Its finally getting to me. Its having a peculiar effect on my brain.

I haven't been able to go for walks, you see. I triggered a dormant health issue by walking into town and back, I mustn't have warmed up correctly, and my right foot has been wearing a molten metal horseshoe ever since. I've been commissioned to write a couple of things and I'm writing them with more than usual care. So I hate them. I'm sitting there loathing each stupid, idiotic word, every hack notion, every poorly constructed sentence. I've been writing for about seven years now, always confident that however ham-fisted the writing, as I drag my knuckles over the keyboard, the ideas would at least be good.

But maybe they're not.

I've heard nothing from a theatre company, the BBC, two close relatives, two friends, a TV production company, a festival and an illustrator. All in the last month.

Actually surprisingly like me at 20


I've been sending a lot of writing off. More than usual. No one ever replies. I send it out and...nothing happens. I check the sent box in Gmail because I'm certain that I've sent it. And I have, there it is. I check the address. The address is correct. And yet there is total silence. No one replies. These aren't random people I've decided to pick on. There's too much pain involved involved in "cold calling", especially at the moment when I'm really not feeling it. These are people who have actually asked to see my work. Sometimes they have paid for it. 

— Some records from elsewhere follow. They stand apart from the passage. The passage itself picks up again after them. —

SrBiSe$_2$I in Cmcm
functional: ML-GW (G0W0@r²SCAN)
estimated least direct gap with spin-orbit coupling: 1.79 eV

Cs$_2$KLi$_2$ReO$_6$ in P$\bar{1}$
functional: ML-HSE06
estimated least direct gap with spin-orbit coupling: 3.78 eV

K$_4$Na$_2$CdTe$_4$I$_4$Cl$_3$ in P2$_1$/c
functional: ML-HSE06
estimated least direct gap with spin-orbit coupling: 1.22 eV

ordered K$_{0.8}$Rb$_{0.2}$Br in Immm
functional: ML-r²SCAN+rVV10
estimated least direct gap with spin-orbit coupling: 4.82 eV

Sc$_3$Al$_4$Ge$_6$P$_3$Se$_{13}$S$_3$ in Pm
functional: ML-HSE06
estimated least direct gap with spin-orbit coupling: 1.49 eV

Rb$_4$Hg$_8$Se$_3$S$_9$ in Ibam
functional: ML-r²SCAN+rVV10
estimated least direct gap with spin-orbit coupling: 1.86 eV

Fr$_2$CdCuF$_6$ in I4/mmm
functional: ML-HSE06
estimated least direct gap with spin-orbit coupling: 4.11 eV

BeVInN$_6$O$_{18}$ in C222$_1$
functional: ML-r²SCAN
estimated least direct gap with spin-orbit coupling: 1.40 eV

Na$_4$YbSi$_2$Te$_6$ in C2
functional: ML-r²SCAN+rVV10
estimated least direct gap with spin-orbit coupling: 0.37 eV

AsHTeS in P-1
functional: ML-r²SCAN+rVV10
estimated least direct gap with spin-orbit coupling: 1.31 eV

NaPaSnO$_5$ in C2/c
functional: ML-HSE06
estimated least direct gap with spin-orbit coupling: 4.76 eV

K$_6$PoS$_2$ in P31m
functional: ML-r²SCAN+rVV10
estimated least direct gap with spin-orbit coupling: 1.32 eV

Ac$_2$SnAt$_2$ in R$\bar{3}$m
functional: ML-HSE06
estimated least direct gap with spin-orbit coupling: 0.66 eV

C$_{15}$H$_{15}$N$_5$O$_2$ in P$\bar{1}$
functional: ML-HSE06
estimated least direct gap with spin-orbit coupling: 3.18 eV

PbAsO$_2$Cl in P2$_1$2$_1$2$_1$
functional: ML-HSE06
estimated least direct gap with spin-orbit coupling: 4.04 eV

SrYCuS$_3$ in P2$_1$/m
functional: ML-r²SCAN
estimated least direct gap with spin-orbit coupling: 0.96 eV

ML-DFT-r2SCAN gives Mo5CoPd4 (space group P4/mmm) a predicted band gap with SOC of 0.00 eV. ML-DFT-HSE06 predicts that monoclinic cesium aluminum oxide (CsAl9O14) (space group P21/c) has a predicted band gap with SOC of 6.36 eV. ML-DFT-r2SCAN gives ThY2Au3 (space group P4/mmm) a predicted band gap with SOC of 0.00 eV. ML-r²SCAN+rVV10 predicts that monoclinic silver tin telluride (Ag2SnTe3) (space group Cc) has a predicted band gap with SOC of 0.01 eV. ML-DFT-r2SCAN gives rhombohedral Sc16SbAs3Au3S9 (space group R-3m) a predicted band gap with SOC of 0.00 eV. ML-DFT-HSE06 gives trigonal K3NaSb2AuCl15 (space group P-3m1) a predicted band gap with SOC of 1.36 eV. ML-DFT-r2SCAN predicts that monoclinic Pb5Co(SeTe3)4Cl4 (space group C2/c) has a predicted band gap with SOC of 0.48 eV. ML-DFT-r2SCAN gives Ga6FeCu3Ir3Pt3 (space group P4mm) a predicted band gap with SOC of 0.00 eV.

## hexagonal Ba<sub>2</sub>In<sub>6</sub>As<sub>3</sub> (P-62m, hexagonal)
ML-r²SCAN results
estimated VBM–CBM gap: 0.00 eV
Properties predicted by machine learning for possibly hypothetical materials (not simulated directly).

Hf3AlP (#63) by ML-r²SCAN → lowest plasmon energy ħω_pl 18.2 eV
Sc2CaSi (#225) by ML-r²SCAN → lowest plasmon energy ħω_pl 13.0 eV
La3Rh2Sb7 (#65) by ML-r²SCAN → lowest plasmon energy ħω_pl 14.1 eV
ScTi2Ru3 (P4/mmm) by ML-r²SCAN → lowest plasmon energy ħω_pl 10.9 eV
Al2FeIr5B2 (P4/mbm) by ML-r²SCAN → lowest plasmon energy ħω_pl 23.2 eV
Ga2Fe (#140) by ML-r²SCAN → lowest plasmon energy ħω_pl 15.8 eV
Th3Ru2Rh (#63) by ML-r²SCAN → lowest plasmon energy ħω_pl 12.6 eV
CaSc2Pd4Ga4 (#71) by ML-r²SCAN → lowest plasmon energy ħω_pl 13.1 eV
MgAl2Zn2In4Pt3 (#123) by ML-r²SCAN → lowest plasmon energy ħω_pl 13.3 eV
Sr2RhIrSn4 (#38) by ML-r²SCAN → lowest plasmon energy ħω_pl 13.2 eV
VPt2Al3 (#19) by ML-r²SCAN → lowest plasmon energy ħω_pl 19.6 eV
CdAuCo (#189) by ML-r²SCAN → lowest plasmon energy ħω_pl 10.5 eV
Hf5ScNb2Bi3As (#123) by ML-r²SCAN → lowest plasmon energy ħω_pl 17.4 eV
HfTi2NbCr2Pd18 (#4) by ML-r²SCAN → lowest plasmon energy ħω_pl 8.7 eV
YAg5Pd6 (C2/m) by ML-r²SCAN → lowest plasmon energy ħω_pl 9.5 eV
Sr2Cu3GaGe4 (P-4m2) by ML-r²SCAN → lowest plasmon energy ħω_pl 13.9 eV
YNiP2 (#129) by ML-r²SCAN → lowest plasmon energy ħω_pl 18.6 eV
Y5Sb4Te (#71) by ML-r²SCAN+rVV10 → lowest plasmon energy ħω_pl 0.8 eV
WRh2Zn (#225) by ML-r²SCAN → lowest plasmon energy ħω_pl 15.2 eV
Ba4AsMg (#10) by ML-r²SCAN+rVV10 → lowest plasmon energy ħω_pl 7.7 eV
La4AgSe3 (Pmmm) by ML-r²SCAN+rVV10 → lowest plasmon energy ħω_pl 11.3 eV
Y3O2V (P4/mmm) by ML-r²SCAN → lowest plasmon energy ħω_pl 10.4 eV
Ca4In3Si4 (#12) by ML-r²SCAN → lowest plasmon energy ħω_pl 12.8 eV
Ti7GaC8 (Fm-3m) by ML-r²SCAN → lowest plasmon energy ħω_pl 13.1 eV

Learned estimates of DFT results for possibly hypothetical materials (not calculations).

| Formula | Method | Remark | Band offset VBM(InAs) − VBM(In0.625Al0.375As0.8125Sb0.1875) [eV] |
|---|---|---|---|
| interface of InAs with In0.625Al0.375As0.8125Sb0.1875, pseudomorphic on InAs(001) | ML-HSE06 + SOC | this method failed a lab check | -0.05 |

{"formula": "BaAg2SnSe3S", "sg": "P1", "case": "at 300 K", "xc": "ML-r²SCAN+rVV10", "isotopically pure lattice thermal conductivity [W/(m K)]": 0.6}
{"formula": "CoV2O5", "sg": "Pmmn", "xc": "ML-r²SCAN+U", "mean linear thermal expansion at 300 K [ppm/K]": 7}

Surrogate-model predictions for real and hypothetical materials.

Calculations on the (1-11) surface of UEu3O6 in R-3 with ML-r²SCAN yield a r²SCAN ΔE_ads(O) of -0.14 eV.

With ML-r²SCAN, we obtain for Ga3BeGeN5 in C2221 an incompressibility of 198 GPa.

Calculations on Cu(111) on KBr(110) (rock salt structure) with ML-r²SCAN+rVV10 with HSE06 band edges yield an n-type Schottky barrier of 2.30 eV.

With ML-HSE06 with spin-orbit coupling where it matters, over all directions, we obtain for MgRa2TeO6 in Fm-3m a me* of 0.33 m_0.

With ML-r²SCAN, we obtain for the (401) surface of PdBaSi in P213 an E_vac − EF of 3.01 eV.

With ML-r²SCAN, we obtain for glassy La31.6Nb6O62.4 (remark: a learned potential made the glass) an εs of 26.1.

Calculations on Zr2Sr3O9 in P-1 with ML-HSE06 yield a predicted band gap Eg of 4.89 eV.

With ML-r²SCAN+rVV10, we obtain for Fm-3m LiF(100) on Cmcm TiSi2(010) (remark: this method failed a lab check) a work of separation (WoS) of 0.76 J/m2.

Crystal	Method	Remark	Work of separation [J/m^2]
bilayer VS2Cl2	ML-r2SCAN+rVV10	this method failed a lab check	0.223
bilayer BiOI	ML-r2SCAN+rVV10	this method failed a lab check	0.270
bilayer VSbS₃	ML-r2SCAN+rVV10	this method failed a lab check	0.341
bilayer Ta2Te	ML-r2SCAN+rVV10	this method failed a lab check	0.524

Compound & Space group & Case & Theory & Remark & Result \\
\hline
Fe$_2$In$_2$Al (1 1 4) surface & I4/mmm & - & ML-r2SCAN & - & surface energy per unit area 1.0 J m⁻² \\
LiGa$_3$Cu$_2$Te$_4$Au$_2$ & Cm & - & ML-r2SCAN & - & free-carrier plasma frequency 1.6 eV \\
BaZn$_2$O$_3$ (1 0 0) surface & Imm2 & from the bulk band edges & ML-r2SCAN & - & ionization energy 4.6 eV \\
AlRh/alumina interface & - & - & ML-r2SCAN & a learned potential made the glass; this method failed a lab check & eWF 4.2 eV \\
amorphous Sr$_{0.89}$Al$_{0.11}$O$_{1.05}$ & - & - & ML-r2SCAN+rVV10 & a learned potential made the glass & ΔE$_{form}$ -3.0 eV per atom \\
junction between Si$_{0.3125}$Ge$_{0.6875}$ and Si$_{0.09375}$Ge$_{0.90625}$ on Ge(001) & - & - & ML-HSE06 + SOC & this method failed a lab check & CBO (Si$_{0.09375}$Ge$_{0.90625}$ − Si$_{0.3125}$Ge$_{0.6875}$) 0.2 eV \\
Sr2ZnO3 & Cmc21 & N on O's site & an ML model of the study of a defect (r2SCAN, against HSE06's band edges) & further charges may be stable & defect formation energy for a midgap Fermi level, minimized over the allowed atomic chemical potentials 2.5 eV \\
amorphous germanium strontium titanium oxynitride (Sr/(Ge+Sr+Ti) = 0.2, Ti/(Ge+Sr+Ti) = 0.16, N/(N+O) = 0.3) & - & - & ML-r2SCAN & a learned potential made the glass & energy of formation per atom -2.0 eV per atom \\
F-43m HoAuSn(100) on Ibam V6Si5(110), fit 2 & - & - & ML-r2SCAN+rVV10 & this method failed a lab check & work of separation W$_{sep}$ 2.3 J m⁻² \\
amorphous Ti$_{0.4}$Sc$_{0.33}$Ta$_{0.27}$O$_{1.97}$ & - & - & ML-r2SCAN & a learned potential made the glass & total dielectric constant (electronic + ionic) 24 \\
(C3AsN3ClF7)(C3AsN3F8)3 & P1 & - & ML-r2SCAN, without spin-orbit coupling, over all directions & - & effective mass of electrons 15 m0 \\
erbium monosilicide/H-terminated diamond(110) & - & - & ML-r2SCAN & - & interface energy E$_{int}$ 0.5 J m⁻² \\
CoZn$_2$Ni (0 0 1) surface & I4/mmm & - & an ML model of the study of adsorption in HSE06+D4 (starting from r2SCAN's structures) & - & HSE06-D4 adsorption energy of CO -1.6 eV \\
Sc$_3$GeRu$_2$Ga$_3$ & P-62m & - & ML-r2SCAN & - & formation energy per atom -0.7 eV per atom \\
Ag6TeO6 & R-3 & - & ML-HSE06 & - & predicted band gap E$_g$ 1.4 eV \\
KNaMg3O4 & P-1 & - & ML-HSE06 & - & predicted band gap E$_g$ 4.5 eV \\
TaS$_4$I & C2/c & - & ML-HSE06 & - & predicted band gap E$_g$ 0.5 eV \\
Sc$_5$Pd$_{12}$C$_7$ & Cm & - & ML-r2SCAN & - & free-carrier plasma frequency 2.2 eV \\
Zr2AlS & P63/mmc & - & ML-r2SCAN & - & free-carrier plasma frequency 4.1 eV \\
Nb$_4$Ga$_{12}$Ni$_{15}$TePd$_3$ & Pmmn & - & ML-r2SCAN & - & predicted band gap E$_g$ 0.0 eV \\
Ba$_2$Ca$_4$Ge$_3$As$_3$P$_3$ & F-43m & - & ML-HSE06 & - & predicted band gap E$_g$ 1.1 eV \\
YWN3 & Cc & (010) surface & ML-r2SCAN & - & ionization energy 5.2 eV \\
Nb$_3$InB$_8$ & P6/mmm & - & ML-r2SCAN, quasi-harmonic to first order & - & direction-averaged linear expansion coefficient α$_L$(300 K) computed with the r2SCAN functional 7 ×10⁻⁶ K⁻¹ \\
InP/GaP on In0.0625Al0.9375Sb(001) & - & - & ML-HSE06 + SOC & this method failed a lab check & VBO (InP − GaP) -0.4 eV \\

And yet there is no feedback.

Normally I wouldn't care. I'm well used to being ignored. Its the job. If you're a writer expect to be ignored. And quite often robbed. But these are not ordinary times. I can't escape the perceived rejection. I can't go anywhere or do anything. The doubt settles in me. I feel like I'm wasting my time. I can't get drunk. All I can do is write more and more invisible prose. Firing it off into the ether: silent, black fireworks in an empty night.

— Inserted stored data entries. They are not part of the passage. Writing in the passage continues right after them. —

zinc indium sulfide (Zn5In2S8) in No. 119 | ML-r2SCAN and r2SCAN+rVV10 | electronic dielectric constant: 5.58
aluminum (Al) in No. 194, Ga at infinite dilution | ML-r²SCAN | enthalpy of solution from the pure element: 0.36 eV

# Neural-network predictions for possibly hypothetical materials

At the ML-r2SCAN+rVV10 with HSE06 band edges level, orthorhombic Mg₂SiO₄(101)/cubic KMnF₃(100) shows a valence offset (film less substrate) of -0.80 eV.
According to ML-r2SCAN+rVV10 with HSE06 band edges, tetragonal ZrO₂(101)/tetragonal CuInSe₂(110) has a valence offset (film less substrate) of -3.14 eV.
According to ML-r2SCAN+rVV10 with HSE06 band edges, monoclinic Ba₂TiO₄(001)/tetragonal CaWO₄(001) has a valence offset (film less substrate) of 1.69 eV.
According to ML-r2SCAN+rVV10 with HSE06 band edges, Fm-3m Na2S(111) on Immm Rb2PtS2(001) has a valence offset (film less substrate) of -0.98 eV.
At the ML-r2SCAN+rVV10 with HSE06 band edges level, cubic SrF₂(111)/cubic Cu₂O(110) shows a valence offset (film less substrate) of -4.95 eV.
At the ML-r2SCAN+rVV10 with HSE06 band edges level, monoclinic Y₂MoO₆(100)/rhombohedral ZnSnF₆(011̄2) shows a valence offset (film less substrate) of 3.40 eV.
At the ML-r2SCAN+rVV10 with HSE06 band edges level, Fm-3m LiCl(100) on P3121 Te(10-10) shows a valence offset (film less substrate) of -3.26 eV.
At the ML-r2SCAN+rVV10 with HSE06 band edges level, R-3m Cs2O(0001) on P4/nmm SrHBr(001) shows a valence offset (film less substrate) of 3.97 eV.
At the ML-r2SCAN+rVV10 with HSE06 band edges level, cubic ZnSe(110)/tetragonal K₂UO₄(001) shows a valence offset (film less substrate) of -0.31 eV.
According to ML-r2SCAN+rVV10 with HSE06 band edges, cubic NaBr(100)/orthorhombic MgNb₂O₆(100) has a valence offset (film less substrate) of 0.98 eV.
At the ML-r2SCAN+rVV10 with HSE06 band edges level, rhombohedral KLuS₂(0001)/hexagonal YSF(0001) shows a valence offset (film less substrate) of 2.52 eV.
At the ML-r2SCAN+rVV10 with HSE06 band edges level, tetragonal SnF₄(001)/cubic Ag₂MoO₄(110) shows a valence offset (film less substrate) of -4.59 eV.
According to ML-r2SCAN+rVV10 with HSE06 band edges, trigonal AgScSe₂(101̄2)/trigonal SiO₂(101̄0) has a valence offset (film less substrate) of 3.87 eV.
At the ML-r2SCAN+rVV10 with HSE06 band edges level, cubic NaCl(100)/orthorhombic GeF₂(100) shows a valence offset (film less substrate) of -0.46 eV.
At the ML-r2SCAN+rVV10 with HSE06 band edges level, cubic BaS(100)/tetragonal Bi₂O₂Te(112) shows a valence offset (film less substrate) of -1.17 eV.
At the ML-r2SCAN+rVV10 with HSE06 band edges level, orthorhombic LaScO₃(001)/cubic Cu₃TaS₄(110) shows a valence offset (film less substrate) of -1.44 eV.
At the ML-r2SCAN+rVV10 with HSE06 band edges level, cubic Cu₃TaTe₄(110)/rhombohedral Al₂O₃(011̄2) shows a valence offset (film less substrate) of 3.59 eV.
At the ML-r2SCAN+rVV10 with HSE06 band edges level, cubic Ba₂MgWO₆(110)/tetragonal AgGaTe₂(101) shows a valence offset (film less substrate) of -2.79 eV.
According to ML-r2SCAN+rVV10 with HSE06 band edges, monoclinic HfS₃(001)/rhombohedral Cr₂O₃(011̄2) has a valence offset (film less substrate) of 0.17 eV.
At the ML-r2SCAN+rVV10 with HSE06 band edges level, orthorhombic LaGaO₃(001)/monoclinic Lu₂WO₆(101), coincidence cell 2 shows a valence offset (film less substrate) of 0.39 eV.
According to ML-r2SCAN+rVV10 with HSE06 band edges, orthorhombic GeS(001)/monoclinic Zn₃Mo₂O₉(001) has a valence offset (film less substrate) of 2.29 eV.
According to ML-r2SCAN+rVV10 with HSE06 band edges, Pnma Sb2S3(101) on Fddd BaAu2P4(001) has a valence offset (film less substrate) of -0.94 eV.
At the ML-r2SCAN+rVV10 with HSE06 band edges level, cubic CaS(100)/cubic GaSb(110) shows a valence offset (film less substrate) of -1.71 eV.
According to ML-r2SCAN+rVV10 with HSE06 band edges, cubic Na₂S(111)/SnSe(010) (Cmcm) has a valence offset (film less substrate) of -1.36 eV.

Or I can sit and watch box sets of Buffy. Or I can graze. Or I can do Zoom calls where all I can focus on is how fat and old my face is compared to those of my peers, and about how oblivious they are to this terrible change. When I appear on screen suddenly, horrifically transmogrified into the Elephant Man they don't raise an eye-brow. Its almost as if they can't tell the difference. Its almost as if that's what they think I look like.

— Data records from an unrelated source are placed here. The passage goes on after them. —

Estimates, from a fitted model

For each compound: ML-estimated melting temperature [K]; ML-estimated enthalpy of formation [eV/atom]; ML-estimated mean atomic volume [Å³]; ML-estimated bulk modulus [GPa]; ML-estimated total thermal conductivity [W m⁻¹ K⁻¹]
MgMn₂: 1362 0.00 15.19 84 10.8
Br₈PrRb₅: 941 -2.12 39.5 13.4 0.51
SeI₃: 370 0.00 39.2 8.8 0.70
dicesium selenide: 919 -1.32 44.1 13.8 0.78
dialuminum monoxide: 1473 -1.67 12.81 113 32.4
germanous chloride: 415 -0.91 26.0 19.2 1.57
Ta₄S₉ [P2₁/c, no. 14]: 1634 -1.13 19.59 49.4 8.3
MgZn₃AgCl₉: 617 -1.47 24.3 22.3 0.76
RbLiI2: 748 -1.56 38.3 13.3 0.75
Y26Bi9Ru8: 1468 -0.67 26.2 68 1.37
Ta₁.₀₃Se₁.₈S₀.₂: 1589 -0.93 21.5 51 3.70
CuFe₂ISe₃: 994 -0.37 23.4 29.4 2.18
Rh₂CoGe: 1457 -0.35 13.11 226 23.6
niobium dinitride: 2021 -0.73 9.64 337 31.4
IrRuSe₄: 1505 -0.49 18.12 145 5.1
KLi₂Sb: 1066 -0.64 25.6 21.3 2.96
ML WSSe (S side down)/Nb₂CS₂ / ML-r2SCAN+rVV10 / ideal work of separation (unrelaxed) 0.34 J/m2
ML GaTe/Ni (111) / ML-r2SCAN+rVV10 / ideal work of separation (unrelaxed) 1.14 J/m2
ML Bi₂Te₃/Cd (10-10) / ML-r2SCAN+rVV10 / ideal work of separation (unrelaxed) 0.44 J/m2
monolayer α-In2Se3 (tetrahedral In down) on Os(0001) / ML-r2SCAN+rVV10 / ideal work of separation (unrelaxed) 2.60 J/m2
ML PdSe₂/Au (111) / ML-r2SCAN+rVV10 / ideal work of separation (unrelaxed) 0.83 J/m2
ML HfSe₂/PdTe₂ / ML-r2SCAN+rVV10 / ideal work of separation (unrelaxed) 0.26 J/m2
ML antimonene/Re (0001) / ML-r2SCAN+rVV10 / ideal work of separation (unrelaxed) 1.57 J/m2
ML TiS₃/TaSe₂ / ML-r2SCAN+rVV10 / ideal work of separation (unrelaxed) 0.29 J/m2
ML PdSe₂/Sb (0001) / ML-r2SCAN+rVV10 / ideal work of separation (unrelaxed) 0.32 J/m2
monolayer ZrSe2 on Cd(10-10) / ML-r2SCAN+rVV10 / ideal work of separation (unrelaxed) 0.50 J/m2
monolayer Sb2Te3 on VN(100) / ML-r2SCAN+rVV10 / ideal work of separation (unrelaxed) 0.54 J/m2
monolayer BiOBr on As(01-12) / ML-r2SCAN+rVV10 / ideal work of separation (unrelaxed) 0.27 J/m2
ML SnSe₂/CuZn (110) / ML-r2SCAN+rVV10 / ideal work of separation (unrelaxed) 3.77 J/m2
ML GaS/As (0001) / ML-r2SCAN+rVV10 / ideal work of separation (unrelaxed) 0.22 J/m2
ML HfSe₂/Cd (10-10) / ML-r2SCAN+rVV10 / ideal work of separation (unrelaxed) 0.43 J/m2
monolayer MoTe2 on NiSi2(111) / ML-r2SCAN+rVV10 / ideal work of separation (unrelaxed) 0.44 J/m2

# Approximate values from a learned model

We ran ML-r²SCAN on CoCa3SeN2 [P4/mmm, #123] and found that its hole mass is 2.4 mₑ.
When an amorphous SiO2–HfO2 dielectric stack incorporating a layer of Sr–Zr–O with cation fractions of 75% Sr and 25% Zr is calculated with ML-r²SCAN (remark: a learned potential made the glass; this method failed a lab check; the HfO2 is largely crystalline), the Vt shift is -0.95 V.
When Au3LiSi5 [Imm2, #44] is calculated with ML-r²SCAN, the predicted energy band gap is 0.0 eV.
We ran ML-r²SCAN on Zr2Ti3N4(10-1) [C2/m, #12] and found that its WF is 2.9 eV.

Estimates, from a fitted model

Columns: ML-estimated linear thermal expansion coefficient [10⁻⁶/K]; ML-estimated point of fusion [kelvin]
TaTmO₄ 8.8, 2227
Zn0.986Se0.3775Te0.3775Sb0.259 8.5, 1423
Cu₃Ge₂O₇ 9.9, 1425
IrO₄Si 4.7, 1593
Ti₁.₁₂Ir₀.₉₈P₀.₇₆₅Si₀.₁₃₅ [F-43m] 8.2, 1962
Sc₀.₉₂Hf₀.₀₈Al₃ 15.3, 1661
TaLaGe 9.4, 2006
Al₂SeO₆ 7.1, 1455
Mg₄YB₃O₁₀ 7.5, 1677
PbTi₀.₈V₀.₂O₃ 6.8, 1361
GaCO₃F [P-62c] 14.4, 973
Sn₂SC 12.8, 935
CrBS₃ [R-3c] 9.7, 1354
SmPrO₃ 10.1, 2430
Mg3Sc2Si6O18 3.8, 1832
Zr2SAl [P63/mmc] 9.5, 1985
Al₄GeC₄ 7.4, 1840
Er₀.₄₅Yb₂.₅₅BrO₄ 10.5, 2195
NiKH₃ [Pm-3m] 23.4, 858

# Machine-learning estimates (not simulated directly)

According to ML-r2SCAN+rVV10 with HSE06 band edges, 1L-α-In2Se3 (octahedral indium down)/palladium(110) (remark: this method failed a lab check) has a Schottky barrier to the conduction band of -0.22 eV.
According to ML-r2SCAN+rVV10 with HSE06 band edges, 1L-ZrNCl/lead(110) (remark: this method failed a lab check) has a Schottky barrier to the conduction band of 0.13 eV.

People have being posting pictures on social media this week: "Me at 20". Its pictures of them when they were twenty. Its not rocket science, folks. I have been unable to do so, however. I don't have the emotional fortitude at present to deal with the inevitable hilarity that would ensue. Men of a certain age, my age, are unable to say nice things. Its not in their make-up. Women cluck around their friends selfies and tell them they're beautiful. Its the law. There is nothing wrong with a woman using her phone to take a picture of her carefully presented face and her friends telling her "Yes, what you have done is a good thing for you have shown yourself to be beautiful. You are to be congratulated." I'm paraphrasing but you get the idea.

If I were to post a picture of my face where I think I look half decent, painful experience has taught me that all I could expect are people pointing out my physical flaws, drawing unflattering comparisons to ugly men both real and fictional, and disbelief at the extraordinary effeminacy of taking a picture of my self at all. I am a meek and average sized poppy getting my head lopped off anyway. And I would never post a picture of myself at twenty as the difference is so stark, the losses so obvious, the corruption and degradation so marked, that people wouldn't be able to resist.

Maybe I should stop sending out the work and just send out photographs of my stupid face. At least I could rely on getting some sort of response.